The lyrically brutal "Basterds" was a revenge movie about revenge movies and viewer identification. It was also the ultimate examination of role-playing in both life and art—a concern that runs through all of Tarantino's movies, starting with "Reservoir Dogs," about a gang of robbers tearing themselves apart trying to figure out which of them is secretly a cop. "Basterds" aced every set piece, line and shot, giving its orphaned heroine wraithlike revenge against the Nazi war machine, wrapping up with an atrocity that gorily echoed the obscenity of concentration camp tattoos (a swastika carved into flesh with a dagger), and ending with a line that seemed, to this viewer anyway, less a boast than a statement of fact: "I think this just might be my masterpiece." But despite its closing aura of celebration, the movie was disquieting. It absolved the viewer of nothing. It was not a simple entertainment. It was complicated, and every second was deeply felt.
"Eight," in contrast, is half-assed, but carries itself like another masterpiece, swaggering and stubbing its toe and swaggering some more. It has superb photography, music, set design and performances (particularly by Russell, Goggins, Leigh and Jackson), but no fervor, no framework, no justification for its nonstop insults, provocations and atrocities. It has a bully's mentality.

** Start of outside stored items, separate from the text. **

Simulation summary

Formula & Symmetry & Functional & Energy of formation [eV per atom] \\
\hline
FeRhO₃ & P6₃/mmc, #194 & r²SCAN+U & -1.33 \\
Y2MgRu3 & R-3m & r²SCAN & -0.22 \\
NaTaWO6 & Ima2 & r²SCAN & -2.62 \\
Ta₄TeBr & P4mm, #99 & r²SCAN+rVV10 & -0.17 \\
MgB₂O₃F(OH) & P2₁/c, #14 & HSE06+D3 & -2.51 \\
NbOI₂ & C2, #5 & HSE06+D3 & -1.35 \\
Fe₂RhPd & I4/mmm, #139 & r²SCAN & -0.13 \\
CuUBr4 & C2/m & r²SCAN+rVV10 & -1.21 \\
Ra₂AcSbO₆ & R3̄, #148 & r²SCANh & -2.77 \\
BiGaO₃ & R3c, #161 & r²SCAN+rVV10 & -1.72 \\
Cs₂Co₂O₅ & C2/m, #12 & r²SCAN+U & -1.14 \\
Cs3As & Im-3 & r²SCAN+rVV10 & -0.25 \\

Calculations on IrCuZn2 [Cmmm] with r²SCAN yield a formation enthalpy of -0.23 eV atom⁻¹.

With r²SCAN, we obtain for LaTiTeO6 [P-31c] a formation enthalpy of -2.55 eV atom⁻¹.

Calculations on PdRhTe3 (palladium rhodium telluride) [Cmc21, no. 36] with r²SCAN yield a formation enthalpy of -0.41 eV atom⁻¹.

Calculations on intermetallic Ba8PdAu3 [R-3m, no. 166] with r2SCAN+rVV10 yield a formation enthalpy of -0.49 eV atom⁻¹.

With r²SCAN, we obtain for intermetallic TiMnPd2 [I4/mmm, no. 139] a formation enthalpy of -0.53 eV atom⁻¹.

Calculations on Zr2Se3 (zirconium selenide) [C2/c, no. 15] with r²SCAN yield a formation enthalpy of -1.54 eV atom⁻¹.

Calculations on Nd2US5 (neodymium uranium sulfide) [Pnma, no. 62] with r²SCAN yield a formation enthalpy of -2.21 eV atom⁻¹.

With r2SCAN+rVV10, we obtain for BaYNiSe3 (barium yttrium nickel selenide) [Cmcm, no. 63] a formation enthalpy of -1.77 eV atom⁻¹.

With r²SCAN, we obtain for La3Mo4O16F [P-1, no. 2] a formation enthalpy of -2.83 eV atom⁻¹.

Calculations on Zr3NiGe2 (zirconium nickel germanide) [Pnma, no. 62] with r²SCAN yield a formation enthalpy of -0.81 eV atom⁻¹.

With r²SCAN, we obtain for Hf3Ni4P4 (hafnium nickel phosphide) [Immm, no. 71] a formation enthalpy of -1.00 eV atom⁻¹.

Calculations on TiCuSiAs [P4/nmm, no. 129] with r²SCAN yield a formation enthalpy of -0.51 eV atom⁻¹.

Calculations on Nb4Mo2Al3C3 [C2/c] with r²SCAN yield a formation enthalpy of -0.47 eV atom⁻¹.

With r2SCAN+U, we obtain for CaCmV2O6 [Pc] a formation enthalpy of -3.05 eV atom⁻¹.

Calculations on BaAu2As4 (barium gold arsenide) [Fddd, no. 70] with r2SCAN+rVV10 yield a formation enthalpy of -0.50 eV atom⁻¹.

With r2SCAN+rVV10, we obtain for K2SrNpCl8 (potassium strontium neptunium chloride) [P2/m, no. 10] a formation enthalpy of -2.40 eV atom⁻¹.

Of course, none of my gripes will matter to hardcore fans, who will wave away objections to the film's methods and messages with, "Well, it's called 'The Hateful Eight'—of course it would be hateful!"—as if making a lavishly produced but ultimately empty wallow in viciousness were an OK thing to do as long as the filmmaker fessed up. It's hard to shake the suspicion that, deep down, he believes in nothing but sensation, and that he's spent the last decade or so stridently identifying with oppressed groups so that he can get a gold star for making the kinds of films he'd be making anyway.
In the end, "The Hateful Eight" is less reminiscent of any single Western than of a certain episode of "Seinfeld"—the one where Bryan Cranston plays a gentile dentist who makes Jewish jokes but insists it's OK because he's converted. "I have a suspicion," Seinfeld says, "that he's converted to Judaism just for the jokes."